• [Exercise details] According to the author interview, which item is the writer's favorite piece in the Titanic collection?

Q: With three children, how do you find the time to write? 

A: I have no idea, but it probably accounts for why I’m so tired!  No, when my husband isn’t working, he looks after the kids while mummy writes.  And of course, there is always evening time.  I can get all three in bed by 7:00pm with no fuss.  My husband, on the other hand, and with a lot of fuss, allows them to stay up until 8:30pm. 

 

Q: What inspires you to write the sex scenes? 

A: Usually Def Leppard!  Or Bon Jovi.  Alice Cooper’s ‘Poison’.  The soundtrack to ‘Trueblood’.  Any music really, as long as it’s loud.  

 

Q:  Any vices? 

A: Chocolate!  Oh, and that highly addictive game on Facebook called Bejeweled Blitz.  Drives my husband crazy! 

 

Q: What are your hobbies/interests? 

A: I collect all sorts of Titanic memorabilia from books, DVDs, Limited Edition prints, postcards, replica china, glassware and silverware, etc.  I have several original pieces, from newspapers from 1912 to china and silverware from the ships of the White Star Line.  My favorite piece is an original service bell from the Olympic, the Titanic’s sister ship.  At the last count, the number of books I have is over 200.  Because of the increasing size of my collection, my husband and I actually had to move to a bigger house to accommodate it all.  After the birth of my second child, we had the loft boarded out and stored most items up there.  I’m always concerned that the ceiling will collapse under the weight! 

 

Q: Ever been featured in your local newspaper?

A: Yes.  Twice.  The first was the lonely hearts add I placed in the ‘Partners’ section in 1992 at the tender age of twenty.  The second was four years later for ‘Wedding of the Week’.  I picked my husband’s reply out of twenty-two received and never was lonely again.  We tried for the triple for the first baby of the New Year but my son Adam had other ideas and was born on the 30th of December. 

 

Q: If you could have any job, what would it be? 

A: Prime Minister.  I’m sure—no, I know, I could do a better job than our current Prime Minister!  Sorry David Cameron.

• [Supplied records]
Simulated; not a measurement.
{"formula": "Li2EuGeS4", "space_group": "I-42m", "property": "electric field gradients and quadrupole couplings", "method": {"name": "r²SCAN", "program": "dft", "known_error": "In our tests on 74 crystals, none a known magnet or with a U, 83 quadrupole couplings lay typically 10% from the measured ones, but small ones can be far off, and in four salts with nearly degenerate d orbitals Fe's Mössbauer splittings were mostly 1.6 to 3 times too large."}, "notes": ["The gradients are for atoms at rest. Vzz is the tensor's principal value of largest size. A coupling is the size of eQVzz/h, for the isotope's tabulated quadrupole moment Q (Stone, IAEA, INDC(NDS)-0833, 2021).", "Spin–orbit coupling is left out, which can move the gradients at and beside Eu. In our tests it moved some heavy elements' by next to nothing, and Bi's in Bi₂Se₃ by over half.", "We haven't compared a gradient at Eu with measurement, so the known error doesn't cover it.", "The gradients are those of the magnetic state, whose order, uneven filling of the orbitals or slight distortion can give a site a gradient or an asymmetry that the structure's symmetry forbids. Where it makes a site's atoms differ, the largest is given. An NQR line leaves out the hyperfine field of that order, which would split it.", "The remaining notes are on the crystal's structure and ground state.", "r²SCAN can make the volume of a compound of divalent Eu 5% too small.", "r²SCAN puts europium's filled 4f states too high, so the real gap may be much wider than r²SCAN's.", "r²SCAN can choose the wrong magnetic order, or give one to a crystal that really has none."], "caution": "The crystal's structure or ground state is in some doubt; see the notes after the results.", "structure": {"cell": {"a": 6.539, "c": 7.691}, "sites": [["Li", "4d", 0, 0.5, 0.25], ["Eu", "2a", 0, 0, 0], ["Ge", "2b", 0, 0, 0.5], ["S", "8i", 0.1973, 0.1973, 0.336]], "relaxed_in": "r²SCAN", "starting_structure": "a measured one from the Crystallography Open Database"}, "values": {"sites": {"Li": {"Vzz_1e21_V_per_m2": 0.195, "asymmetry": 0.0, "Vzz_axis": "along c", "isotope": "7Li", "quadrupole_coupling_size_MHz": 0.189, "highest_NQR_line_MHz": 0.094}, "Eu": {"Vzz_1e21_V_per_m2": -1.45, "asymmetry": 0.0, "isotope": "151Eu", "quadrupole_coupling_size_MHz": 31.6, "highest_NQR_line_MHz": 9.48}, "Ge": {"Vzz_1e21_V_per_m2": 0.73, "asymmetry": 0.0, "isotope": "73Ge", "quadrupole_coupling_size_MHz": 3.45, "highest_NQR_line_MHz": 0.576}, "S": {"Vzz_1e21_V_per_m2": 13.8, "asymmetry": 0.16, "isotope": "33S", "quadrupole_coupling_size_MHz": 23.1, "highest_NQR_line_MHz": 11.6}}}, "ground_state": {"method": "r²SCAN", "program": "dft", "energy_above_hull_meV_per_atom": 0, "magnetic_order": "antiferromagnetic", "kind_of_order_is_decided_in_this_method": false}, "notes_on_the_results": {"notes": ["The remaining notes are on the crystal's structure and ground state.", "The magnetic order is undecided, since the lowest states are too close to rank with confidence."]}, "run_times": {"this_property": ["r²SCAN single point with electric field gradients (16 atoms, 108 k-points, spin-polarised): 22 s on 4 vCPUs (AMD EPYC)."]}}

* * *

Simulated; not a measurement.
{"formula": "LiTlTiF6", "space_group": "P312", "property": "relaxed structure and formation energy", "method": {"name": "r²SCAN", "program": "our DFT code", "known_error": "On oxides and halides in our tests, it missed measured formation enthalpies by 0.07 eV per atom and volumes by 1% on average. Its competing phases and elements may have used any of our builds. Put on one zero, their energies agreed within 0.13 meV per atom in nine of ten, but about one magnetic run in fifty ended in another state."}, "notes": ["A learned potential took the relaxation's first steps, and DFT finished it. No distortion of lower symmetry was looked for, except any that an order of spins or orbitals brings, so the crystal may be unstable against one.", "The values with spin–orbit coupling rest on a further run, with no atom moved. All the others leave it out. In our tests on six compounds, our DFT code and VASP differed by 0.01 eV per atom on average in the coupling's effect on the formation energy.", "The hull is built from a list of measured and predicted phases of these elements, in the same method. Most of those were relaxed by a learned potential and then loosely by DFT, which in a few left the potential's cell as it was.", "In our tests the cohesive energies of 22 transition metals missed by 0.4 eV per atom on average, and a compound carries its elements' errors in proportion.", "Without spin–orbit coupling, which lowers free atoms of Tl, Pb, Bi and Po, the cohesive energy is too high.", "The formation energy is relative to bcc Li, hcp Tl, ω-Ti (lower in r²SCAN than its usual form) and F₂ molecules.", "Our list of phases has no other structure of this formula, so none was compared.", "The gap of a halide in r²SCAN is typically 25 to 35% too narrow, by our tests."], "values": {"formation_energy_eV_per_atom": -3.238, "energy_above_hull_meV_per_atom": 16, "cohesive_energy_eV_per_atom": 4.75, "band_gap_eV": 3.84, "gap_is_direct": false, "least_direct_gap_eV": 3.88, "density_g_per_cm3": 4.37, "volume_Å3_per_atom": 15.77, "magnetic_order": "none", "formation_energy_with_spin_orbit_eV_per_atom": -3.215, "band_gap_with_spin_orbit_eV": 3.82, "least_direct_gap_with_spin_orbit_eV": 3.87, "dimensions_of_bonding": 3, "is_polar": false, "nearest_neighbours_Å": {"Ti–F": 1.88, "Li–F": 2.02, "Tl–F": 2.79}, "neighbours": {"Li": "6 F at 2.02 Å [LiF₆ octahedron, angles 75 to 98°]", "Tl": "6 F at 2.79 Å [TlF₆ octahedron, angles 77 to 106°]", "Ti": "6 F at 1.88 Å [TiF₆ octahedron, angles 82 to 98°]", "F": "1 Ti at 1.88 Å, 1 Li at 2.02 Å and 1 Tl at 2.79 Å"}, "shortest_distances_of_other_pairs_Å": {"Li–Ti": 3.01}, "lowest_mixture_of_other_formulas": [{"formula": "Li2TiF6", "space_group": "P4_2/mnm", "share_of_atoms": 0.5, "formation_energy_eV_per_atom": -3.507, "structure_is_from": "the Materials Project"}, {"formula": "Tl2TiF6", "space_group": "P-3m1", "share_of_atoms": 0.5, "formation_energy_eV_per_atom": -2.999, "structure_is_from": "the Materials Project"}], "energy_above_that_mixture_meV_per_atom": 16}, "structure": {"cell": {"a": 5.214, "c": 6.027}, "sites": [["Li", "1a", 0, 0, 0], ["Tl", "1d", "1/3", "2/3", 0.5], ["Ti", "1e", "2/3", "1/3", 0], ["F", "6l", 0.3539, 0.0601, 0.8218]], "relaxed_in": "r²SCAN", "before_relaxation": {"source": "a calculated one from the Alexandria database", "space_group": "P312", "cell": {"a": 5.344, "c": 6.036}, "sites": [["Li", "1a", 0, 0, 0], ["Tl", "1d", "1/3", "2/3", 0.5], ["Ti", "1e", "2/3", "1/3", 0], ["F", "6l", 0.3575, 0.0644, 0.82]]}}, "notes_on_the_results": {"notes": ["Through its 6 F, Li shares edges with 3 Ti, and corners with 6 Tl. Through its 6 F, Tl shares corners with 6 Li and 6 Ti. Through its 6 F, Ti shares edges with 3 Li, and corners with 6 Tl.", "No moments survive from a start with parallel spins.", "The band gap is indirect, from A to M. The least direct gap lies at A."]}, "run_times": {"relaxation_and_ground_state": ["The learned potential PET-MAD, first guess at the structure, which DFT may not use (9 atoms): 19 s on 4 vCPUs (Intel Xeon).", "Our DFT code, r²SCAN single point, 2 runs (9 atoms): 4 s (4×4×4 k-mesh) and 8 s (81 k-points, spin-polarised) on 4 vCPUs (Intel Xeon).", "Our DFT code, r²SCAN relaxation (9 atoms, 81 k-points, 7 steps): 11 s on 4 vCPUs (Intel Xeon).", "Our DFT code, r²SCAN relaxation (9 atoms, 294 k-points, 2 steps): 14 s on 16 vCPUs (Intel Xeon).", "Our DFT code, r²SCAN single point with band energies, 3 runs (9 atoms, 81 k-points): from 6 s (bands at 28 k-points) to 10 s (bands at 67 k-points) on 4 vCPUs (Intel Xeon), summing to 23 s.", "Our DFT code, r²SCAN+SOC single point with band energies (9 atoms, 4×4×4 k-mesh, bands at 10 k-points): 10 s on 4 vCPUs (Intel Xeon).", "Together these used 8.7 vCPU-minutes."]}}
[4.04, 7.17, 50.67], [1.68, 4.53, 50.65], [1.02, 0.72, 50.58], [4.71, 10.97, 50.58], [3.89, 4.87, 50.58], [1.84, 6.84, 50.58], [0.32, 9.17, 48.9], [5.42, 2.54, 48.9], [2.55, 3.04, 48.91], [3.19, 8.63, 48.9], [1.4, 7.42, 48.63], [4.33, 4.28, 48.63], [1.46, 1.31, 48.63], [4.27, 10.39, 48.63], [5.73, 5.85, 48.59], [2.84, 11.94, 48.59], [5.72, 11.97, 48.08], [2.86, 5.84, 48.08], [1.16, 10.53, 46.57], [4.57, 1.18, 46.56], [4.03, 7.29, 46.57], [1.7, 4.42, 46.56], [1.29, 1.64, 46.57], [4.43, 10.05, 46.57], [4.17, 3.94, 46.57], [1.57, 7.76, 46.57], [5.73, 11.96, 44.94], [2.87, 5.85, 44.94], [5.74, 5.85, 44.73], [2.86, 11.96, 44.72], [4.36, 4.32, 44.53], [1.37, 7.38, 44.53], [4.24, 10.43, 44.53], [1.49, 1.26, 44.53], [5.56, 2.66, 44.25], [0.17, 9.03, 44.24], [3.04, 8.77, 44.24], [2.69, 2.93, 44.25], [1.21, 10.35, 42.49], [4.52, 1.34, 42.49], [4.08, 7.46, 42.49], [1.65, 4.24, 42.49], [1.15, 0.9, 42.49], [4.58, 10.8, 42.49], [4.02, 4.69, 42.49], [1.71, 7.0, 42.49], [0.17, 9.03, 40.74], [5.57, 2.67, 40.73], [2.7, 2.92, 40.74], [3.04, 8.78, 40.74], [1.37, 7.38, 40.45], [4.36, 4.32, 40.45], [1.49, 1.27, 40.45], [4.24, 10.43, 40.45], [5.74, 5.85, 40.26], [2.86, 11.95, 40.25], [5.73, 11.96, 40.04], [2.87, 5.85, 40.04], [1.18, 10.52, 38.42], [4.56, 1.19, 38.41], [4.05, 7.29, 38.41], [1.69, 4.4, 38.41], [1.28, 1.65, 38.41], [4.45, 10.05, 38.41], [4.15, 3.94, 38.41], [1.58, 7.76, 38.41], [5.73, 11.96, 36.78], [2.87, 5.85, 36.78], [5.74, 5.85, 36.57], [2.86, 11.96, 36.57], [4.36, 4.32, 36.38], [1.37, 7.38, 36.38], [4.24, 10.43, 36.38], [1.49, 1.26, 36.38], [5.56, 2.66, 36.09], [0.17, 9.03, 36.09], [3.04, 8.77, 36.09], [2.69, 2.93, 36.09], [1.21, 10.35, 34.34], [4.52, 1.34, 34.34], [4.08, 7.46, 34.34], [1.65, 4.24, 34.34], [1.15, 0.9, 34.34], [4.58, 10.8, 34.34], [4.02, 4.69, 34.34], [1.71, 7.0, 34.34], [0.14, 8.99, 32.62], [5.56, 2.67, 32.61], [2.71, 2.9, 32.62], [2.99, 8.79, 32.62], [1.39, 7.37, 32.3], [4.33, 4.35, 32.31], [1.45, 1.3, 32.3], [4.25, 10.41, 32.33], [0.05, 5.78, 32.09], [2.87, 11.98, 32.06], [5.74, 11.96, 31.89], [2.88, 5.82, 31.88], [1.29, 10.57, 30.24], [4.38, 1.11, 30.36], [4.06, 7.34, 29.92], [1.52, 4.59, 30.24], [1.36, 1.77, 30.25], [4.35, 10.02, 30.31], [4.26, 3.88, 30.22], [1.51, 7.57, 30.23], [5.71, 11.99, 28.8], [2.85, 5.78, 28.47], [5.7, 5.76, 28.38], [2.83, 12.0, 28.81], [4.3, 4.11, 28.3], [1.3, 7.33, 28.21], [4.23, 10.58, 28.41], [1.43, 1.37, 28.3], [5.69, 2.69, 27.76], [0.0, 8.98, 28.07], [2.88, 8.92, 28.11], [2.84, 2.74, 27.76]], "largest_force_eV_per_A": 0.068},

• [Exercise solution] An original service bell from the Olympic, the Titanic's sister ship.